Ecsponent may default on its obligations
Investment firm may default on its obligations, which could affect preference shares to the value of R2.1bn
Ecsponent, the investment company that funds its growth ambitions by issuing tranches of high-yielding preference shares to mainly retail investors, has come horribly unstuck.
This week it warned of defaulting on both its dividend and redemption duties.
The group last year acquired control of Frankfurt-listed lending business MyBucks, which was founded by Blue Financial Services prime mover Dave van Niekerk.
Ecsponent says it will "not be in a position to settle its obligations as they become due, in particular in relation to the redemption of the preference share obligations due in March 2020 and its ongoing dividend payment obligations on its various classes of preference shares". The ominous admission comes scarcely a week after Ecsponent issued a new tranche of preference shares worth R16m.

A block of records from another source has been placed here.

DFT results

[r²SCAN] amorphous In-Ga oxide (In:Ga = 2:1), O atom (neighbours Ga at 1.84 Å (which has 4 O), In at 2.20 Å (5 O), In at 2.54 Å (6 O), In at 2.59 Å (5 O); 2.28 Å from the defect) at an O vacancy (charge +1; the missing O was bonded to 3 In and 1 Ga; nearest metals In at 1.9 Å, In at 2.1 Å, Ga at 2.2 Å, In at 2.7 Å and Ga at 3.3 Å) (remark: a learned potential made the glass; this form is never the stable one in HSE06): s-orbital spin population in the atom's PAW sphere = 0.005 electrons, p-electron spin moment of the atom within its PAW sphere = 0.052 electrons
[HSE06 on r2SCAN geometries] amorphous multicomponent oxide with In, Ga and Zn cations in a mole ratio of 1:1:4, In atom (neighbours O at 2.13, 2.14, 2.18, 2.25, 2.30 and 2.64 Å; nearest metal Zn at 2.88 Å; 4.76 Å from the defect) at an O vacancy (charge +1; the missing O was bonded to 1 Ga and 2 Zn; nearest metals Zn at 1.8 Å, Ga at 1.9 Å, Zn at 2.3 Å, Zn at 3.5 Å and Zn at 3.6 Å) (remark: a learned potential made the glass; this form is never the stable one in HSE06): s-orbital spin population in the atom's PAW sphere = 0.001 electrons, p-electron spin moment of the atom within its PAW sphere = 0.000 electrons, d-orbital spin population in the atom's PAW sphere = 0.000 electrons
[LAK on r2SCAN geometries] amorphous InGaZnO4 with a low mass density of 4.75 g cm⁻³, O atom (neighbours Ga at 1.79 Å (which has 3 O), Zn at 1.87 Å (3 O), In at 2.18 Å (5 O); 3.29 Å from the defect) at an O vacancy (charge +1; the missing O was bonded to 2 In and 1 Ga; nearest metals In at 1.6 Å, Ga at 1.9 Å, Zn at 2.5 Å, In at 2.8 Å and Ga at 3.0 Å) (remark: a learned potential made the glass; this form is never the stable one in HSE06): s-orbital spin population in the atom's PAW sphere = 0.003 electrons, p-electron spin moment of the atom within its PAW sphere = 0.059 electrons
[r²SCAN] amorphous multicomponent oxide with In, Ga and Zn cations in a mole ratio of 3:2:1, Ga atom (neighbours O at 1.82, 1.85 and 1.87 Å; nearest metal In at 3.01 Å; 1.54 Å from the defect) with the most spin in its sphere at an O vacancy (charge +1; the missing O was bonded to 3 In and 1 Ga; nearest metals Ga at 1.5 Å, In at 1.9 Å, In at 2.3 Å, In at 2.9 Å and Ga at 3.7 Å) (remark: a learned potential made the glass; this form is never the stable one in HSE06): s-orbital spin population in the atom's PAW sphere = 0.048 electrons, p-electron spin moment of the atom within its PAW sphere = 0.076 electrons, d-orbital spin population in the atom's PAW sphere = 0.014 electrons
[LAK on r2SCAN geometries] amorphous multicomponent oxide with In, Ga and Zn cations in a mole ratio of 1:3:6, Ga atom (neighbours O at 1.85, 1.88 and 1.90 Å; nearest metal In at 3.06 Å; 2.57 Å from the defect) with the most spin in its sphere at an O vacancy holding one H (charge 0; as H on metal; the missing O was bonded to 2 In, 1 Ga and 1 Zn; nearest metals In at 1.9 Å, Zn at 2.0 Å, Ga at 2.6 Å, In at 2.6 Å and Zn at 3.0 Å) (remark: a learned potential made the glass; this form is never the stable one in HSE06): s-orbital spin population in the atom's PAW sphere = 0.138 electrons, p-electron spin moment of the atom within its PAW sphere = 0.117 electrons, d-orbital spin population in the atom's PAW sphere = 0.001 electrons
[LAK on r2SCAN geometries] amorphous oxide of Ga and Zn in the atomic ratio 1:5, Zn atom (neighbours O at 1.89, 1.94 and 2.03 Å; nearest metal Zn at 2.83 Å; 1.94 Å from the defect) at an O vacancy (charge +1; the missing O was bonded to 1 Ga and 2 Zn; nearest metals Ga at 1.8 Å, Zn at 1.9 Å, Zn at 2.0 Å, Zn at 3.2 Å and Ga at 3.2 Å) (remark: a learned potential made the glass; this form is never the stable one in HSE06): s-orbital spin population in the atom's PAW sphere = 0.026 electrons, p-electron spin moment of the atom within its PAW sphere = 0.033 electrons, d-orbital spin population in the atom's PAW sphere = 0.009 electrons
[LAK on r2SCAN geometries] amorphous In-Zn oxide (In:Zn = 1:2), O atom (neighbours Zn at 1.89 Å (which has 3 O), Zn at 1.99 Å (3 O), Zn at 2.03 Å (4 O), Zn at 2.31 Å (5 O), In at 2.64 Å (6 O); 2.53 Å from the defect) at an O vacancy (charge +1; the missing O was bonded to 3 Zn; nearest metals Zn at 1.7 Å, Zn at 1.8 Å, Zn at 2.1 Å, Zn at 2.9 Å and Zn at 3.2 Å) (remark: a learned potential made the glass; it may ionize in a larger cell; this form is never the stable one in HSE06): s-orbital spin population in the atom's PAW sphere = 0.005 electrons, p-electron spin moment of the atom within its PAW sphere = 0.061 electrons
[r²SCAN] amorphous oxide of In and Zn in the atomic ratio 1:3, H atom (neighbours Zn at 1.76 Å (which has 4 O), Zn at 1.80 Å (4 O); nearest O at 2.29 and 2.41 Å) with the most spin in its sphere at interstitial H (charge 0; as H on metal; nearest metals Zn at 1.8 Å, Zn at 1.8 Å, Zn at 2.4 Å, Zn at 3.0 Å and Zn at 3.1 Å) (remark: a learned potential made the glass; the structure isn't a minimum in HSE06; this form is never the stable one in HSE06): s-orbital spin population in the atom's PAW sphere = 0.176 electrons
[LAK on r2SCAN geometries] amorphous In-Ga-Zn oxide (In:Ga:Zn = 5:1:6), Zn atom (neighbours O at 1.87, 1.91 and 2.07 Å; nearest metal Ga at 2.79 Å; 1.74 Å from the defect) at an O vacancy (charge +1; the missing O was bonded to 1 In, 1 Ga and 1 Zn; nearest metals Zn at 1.7 Å, Ga at 1.9 Å, In at 2.7 Å, Zn at 3.3 Å and Zn at 3.3 Å) (remark: a learned potential made the glass; it may ionize in a larger cell; this form is never the stable one in HSE06): s-orbital spin population in the atom's PAW sphere = 0.028 electrons, p-electron spin moment of the atom within its PAW sphere = 0.043 electrons, d-orbital spin population in the atom's PAW sphere = 0.015 electrons
[LAK on r2SCAN geometries] amorphous oxide of In and Ga in the atomic ratio 1:2, Ga atom (neighbours O at 1.88, 1.94, 2.11 and 2.12 Å; nearest metal Ga at 2.87 Å; 1.88 Å from the defect) with the most spin in its sphere at an O vacancy (charge +1; the missing O was bonded to 2 In and 1 Ga; nearest metals Ga at 1.9 Å, In at 2.7 Å, Ga at 3.0 Å, Ga at 3.2 Å and In at 3.2 Å) (remark: a learned potential made the glass; it may ionize in a larger cell; this form is never the stable one in HSE06): s-orbital spin population in the atom's PAW sphere = 0.201 electrons, p-electron spin moment of the atom within its PAW sphere = 0.115 electrons, d-orbital spin population in the atom's PAW sphere = -0.005 electrons
[LAK on r2SCAN geometries] a-Ga2O3, O atom (neighbours Ga at 1.83 Å (which has 4 O), Ga at 1.84 Å (4 O), Ga at 1.89 Å (3 O); 2.89 Å from the defect) at an O vacancy (charge +1; the missing O was bonded to 3 Ga; nearest metals Ga at 1.8 Å, Ga at 1.8 Å, Ga at 2.8 Å, Ga at 3.1 Å and Ga at 3.6 Å) (remark: a learned potential made the glass; this form is never the stable one in HSE06): s-orbital spin population in the atom's PAW sphere = 0.009 electrons, p-electron spin moment of the atom within its PAW sphere = 0.048 electrons
[LAK on r2SCAN geometries] amorphous oxide of Ga and Zn in the atomic ratio 1:2, Zn atom (neighbours O at 1.88, 1.92 and 2.05 Å; nearest metal Zn at 2.66 Å; 2.2 Å from the defect) at an O vacancy (charge +1; the missing O was bonded to 1 Ga and 2 Zn; nearest metals Ga at 1.9 Å, Zn at 2.2 Å, Zn at 2.3 Å, Zn at 3.3 Å and Zn at 3.4 Å) (remark: a learned potential made the glass; this form is never the stable one in HSE06): s-orbital spin population in the atom's PAW sphere = 0.003 electrons, p-electron spin moment of the atom within its PAW sphere = 0.008 electrons, d-orbital spin population in the atom's PAW sphere = 0.010 electrons
[HSE06 on r2SCAN geometries] amorphous multicomponent oxide with In, Ga and Zn cations in a mole ratio of 10:1:1, O atom (neighbours Ga at 1.84 Å (which has 3 O), In at 2.09 Å (5 O), In at 2.27 Å (6 O); 2.98 Å from the defect) at an O vacancy (charge +1; the missing O was bonded to 2 Ga and 1 Zn; nearest metals Ga at 1.8 Å, Ga at 1.9 Å, Zn at 2.1 Å, Ga at 3.2 Å and In at 3.5 Å) (remark: a learned potential made the glass; it may ionize in a larger cell; this form is never the stable one in HSE06): s-orbital spin population in the atom's PAW sphere = 0.006 electrons, p-electron spin moment of the atom within its PAW sphere = 0.059 electrons
[LAK on r2SCAN geometries] amorphous oxide of In and Ga in the atomic ratio 1:1, H atom (neighbours In at 2.21 Å (which has 5 O); nearest O at 2.60 and 2.63 Å; H at 0.843 Å) at an O vacancy holding two H (charge +1; as H2; the missing O was bonded to 3 Ga; nearest metals Ga at 1.8 Å, Ga at 2.2 Å, Ga at 2.3 Å, Ga at 3.3 Å and In at 3.4 Å) (remark: a learned potential made the glass; it may ionize in a larger cell; this form is never the stable one in HSE06): s-orbital spin population in the atom's PAW sphere = 0.046 electrons
[r²SCAN] amorphous multicomponent oxide with In, Ga and Zn cations in a mole ratio of 2:1:1, In atom (neighbours O at 2.01, 2.07, 2.07 and 2.25 Å; nearest metal Zn at 3.16 Å; 2.31 Å from the defect) at an O vacancy (charge +1; the missing O was bonded to 1 In, 1 Ga and 1 Zn; nearest metals Ga at 1.6 Å, In at 2.3 Å, Zn at 2.6 Å, Ga at 3.4 Å and Zn at 3.5 Å) (remark: a learned potential made the glass; this form is never the stable one in HSE06): s-orbital spin population in the atom's PAW sphere = 0.008 electrons, p-electron spin moment of the atom within its PAW sphere = 0.018 electrons, d-orbital spin population in the atom's PAW sphere = 0.011 electrons
[LAK on r2SCAN geometries] amorphous oxide of Ga and Zn in the atomic ratio 5:1, O atom (neighbours Ga at 1.89 Å (which has 4 O), Ga at 1.89 Å (3 O), Ga at 1.90 Å (4 O); 3.35 Å from the defect) at an O vacancy holding one H (charge 0; as H on metal; the missing O was bonded to 3 Ga; nearest metals Ga at 1.7 Å, Ga at 1.9 Å, Ga at 2.1 Å, Ga at 3.4 Å and Ga at 3.5 Å) (remark: a learned potential made the glass; it may ionize in a larger cell; this form is never the stable one in HSE06): s-orbital spin population in the atom's PAW sphere = 0.007 electrons, p-electron spin moment of the atom within its PAW sphere = 0.029 electrons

The coupon rate on the issue was set at 12.5% — but early issues carried coupon rates as high as 13.25%.
The FM estimates the collective value of the various preference shares issued since 2014 tops R2.1bn.
Ecsponent argues that the change of its business model to a private equity investment company means that the issue of preference shares or notes is no longer an appropriate form of funding, and that alternative forms of funding will be investigated.
It seems Ecsponent is looking at a capital restructure of its preference shares — which most likely will entail proposals to convert preference shares to ordinary shares in the event of the group defaulting on its preference share obligations.
Ecsponent says it is also considering the disposal of certain noncore assets to de-gear the balance sheet.
But preference shareholders — who have enjoyed above-average yields over the years — will take huge fright at the admission that Ecsponent expects to not be in a position to settle its obligations as they become due.
A more specific worry is that it admits it could battle to handle the redemption of the preference share obligations due in March 2020.
It discloses that pending redemption amounts for payment in March involve three tranches, worth about R25m, R46m and R118m. Refinancing options, the group says, have been "exhausted".
At the time of writing, Ecsponent carried a market capitalisation of less than R90m, with the group’s main investments lying in MyBucks SA, Invest Solar Africa, GetBucks Microfinance Bank Zimbabwe, Ngwedi Investment Managers, MHMK Capital Botswana, MHMK Capital Eswatini and Chrome Valley Mining.
Ecsponent maintains the portfolio holds significant underlying value, which will need the next three to five years to materialise fully.
However, three to five years is not a timeframe that will appeal to potentially out-of-pocket preference shareholders.